Premium, Deductible Increases Outpace Salary Gains, Report Finds
U.S. residents with employer-sponsored coverage are spending an increasing percentage of their incomes on health insurance, despite a slowdown in overall health care spending and premium growth, according to a Commonwealth Fund report released Tuesday, Modern Healthcare reports.
For the report, researchers analyzed federal data on company health costs from 2003 to 2013.
The report found that premiums increased by 73% for families with employer-sponsored coverage and by 60% for individuals with employer-sponsored coverage.

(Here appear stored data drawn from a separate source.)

Simulation summary

compound; space group; method; density [g/cm³]; energy above competing phases [meV/atom]
Cu3O2(O2); P-1; r2SCAN+U+rVV10; 6.09; 102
Calculated properties

* AcNiZn2 (Pnma, No. 62): r2SCAN meta-GGA volume 20.7 Å³ per atom
* KSmS2 (R-3m, No. 166): r2SCAN meta-GGA lattice thermal conductivity in its best direction at 300 K by the Boltzmann equation in r2SCAN 4.96 W/(m K)
* Ta5Ge3 (I4/mcm, No. 140): the Boltzmann equation for a metal (r2SCAN, scaled by Ziman's formula, with PBEsol's spin-orbit correction) phonon-limited resistivity at 77 K by Ziman's formula in r2SCAN, with any correction for spin-orbit coupling 7.15 μΩ cm
* ScP5O14 (Pnma): r2SCAN, from the elastic constants longitudinal sound speed of a polycrystal 6.10 km/s, shear sound speed of a polycrystal 3.40 km/s, Debye temperature from the elastic constants 476 K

Computed values

r²SCAN gives CGe3Hf3Sn (P3m1) (in the unit cell of SnPb3CGe3) a lowest optical phonon at the zone centre (negative if imaginary) of 20.08 cm⁻¹. HSE predicts that CuScTi (P4/nmm) has a volume of 17.5 Å³/atom. HSE predicts that LiN2V (I-42d) has a formation energy of -0.89 eV/atom. r²SCAN predicts that F6PdSr (Fm-3m) (+3% (001) biaxial strain, out-of-plane dimension fixed) has a mean distance to the nearest neighbour of 1.979 Å, a shortest distance from F to its first shell of neighbours of 1.912 Å and a longest distance from F to its first shell of neighbours of 1.926 Å. r2SCAN+D3(BJ)-ATM predicts that InAl3PAs3 (Pmm2) (-2% uniaxial strain along [010]) has an energy relative to the unstrained cell of 3.362 meV/atom and a uniaxial stress, positive in tension of -2.330 GPa. GGA-PBEsol gives ordered CdSe0.4Te0.6 (R3m) a volume of 31.7 Å³/atom. GGA-PBEsol gives Ag2BeBr4 (I-42m) an elastic Debye temperature of 113.9 K. rSCAN gives CN5Nb6 (P-31m) a volume of 10.7 Å³/atom. r²SCAN gives ordered Mg0.25Hg0.75Te (P3m1) a formation energy of -0.40 eV/atom. HSE predicts that Al2Ga3P2Sb3 (R3m) has a calculated band gap of 0.78 eV. SCAN+rVV10 predicts that ordered CdSe0.5Te0.5 (I-42d) has a calculated smallest direct gap of 0.909 eV. OFR2 predicts that GaIn3PSb3 (R3m) (P = 0.5 GPa) has a calculated band gap of 0.00 eV. rev-vdW-DF2 gives B2 VRu (Pm-3m) a volume of 13.3 Å³/atom. Experiment gives it a volume of 13.50 Å³/atom (diffraction). vdW-DF-cx predicts that GeMoP (P4/nmm) has a calculated band gap of 0.00 eV. PET-OMAD-S (machine-learned potential) predicts that ordered InP0.5As0.5 (C2/m) has an elastic Debye temperature of 235.2 K. r²SCAN gives delafossite CuLaO2 (R-3m) (+3% [11-20] uniaxial strain) a lowest optical phonon at the zone centre (negative if imaginary) of 111.2 cm⁻¹.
DFT results

| Formula | Symmetry | System | Theory | Result |
|---|---|---|---|---|
| anti-ThCr2Si2-type BiGd2O2(103) surface | - | top layer O, then Gd2Bi | r²SCAN | out-of-plane displacement of outer oxygen atoms (positive away from the slab centre) 0.03 angstrom |
| Ba2SiP2(001) surface | P21/c | top layer Si, then Ba | r2SCAN+rVV10 | out-of-plane displacement of outer silicon atoms (positive away from the slab centre) -0.40 angstrom |
| MoTi4C4(001) surface | I4/m | top layer MoTi4C4, then MoTi4C4 | r²SCAN | out-of-plane displacement of outer molybdenum atoms (positive away from the slab centre) -0.18 angstrom; out-of-plane displacement of outer carbon atoms (positive away from the slab centre) 0.06 angstrom; out-of-plane displacement of outer titanium atoms (positive away from the slab centre) -0.09 angstrom |
| Rh3PrB(111) surface | Pm-3m | top layer half a plane of B, then PrRh3 | r²SCAN | out-of-plane displacement of outer boron atoms (positive away from the slab centre) -0.27 angstrom |
| mullite-type Al2Ga2Bi2O9(010) surface | - | top layer Bi (out of BiGa), then 2 O, Ga (out of BiGa) and O | r²SCAN | out-of-plane displacement of outer bismuth atoms (positive away from the slab centre) -0.06 angstrom |
| Ca3SeS2(10-10) surface | P-3m1 | top layer half a plane of CaSe, then CaS | r²SCAN | out-of-plane displacement of outer calcium atoms (positive away from the slab centre) -0.28 angstrom; out-of-plane displacement of outer selenium atoms (positive away from the slab centre) 0.17 angstrom |
| C2H8Br3CuNO(011) surface | P-1 | top layer Cu, then OH | r2SCAN+rVV10 | out-of-plane displacement of outer copper atoms (positive away from the slab centre) -1.05 angstrom |
| MnP-type NiSi(100) surface | - | top layer Si, then 2 Ni | r²SCAN | out-of-plane displacement of outer silicon atoms (positive away from the slab centre) -0.11 angstrom |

Meanwhile, median incomes increased by 16%.
Overall, average premiums as a percentage of the median income increased from 15% in 2003 to 23% in 2013 for families with employer-sponsored coverage and increased from 14% to 21% for individuals with employer-sponsored coverage.
In addition, the report found that the average deductibles for individuals with employer-sponsored coverage increased by 146% between 2003 and 2013, from $518 to $1,273. The researchers found that employers were increasingly selecting high-deductible plans, which also helped contribute to the recent slowdown in health care cost growth.
Sara Collins, a health care economist at the Commonwealth Fund and report co-author, said, "Insurers and employers should likely consider alternative benefit designs rather than just increasing deductibles every year" to help families benefit from the overall slowdown in health care cost increases (Herman, Modern Healthcare, 12/9).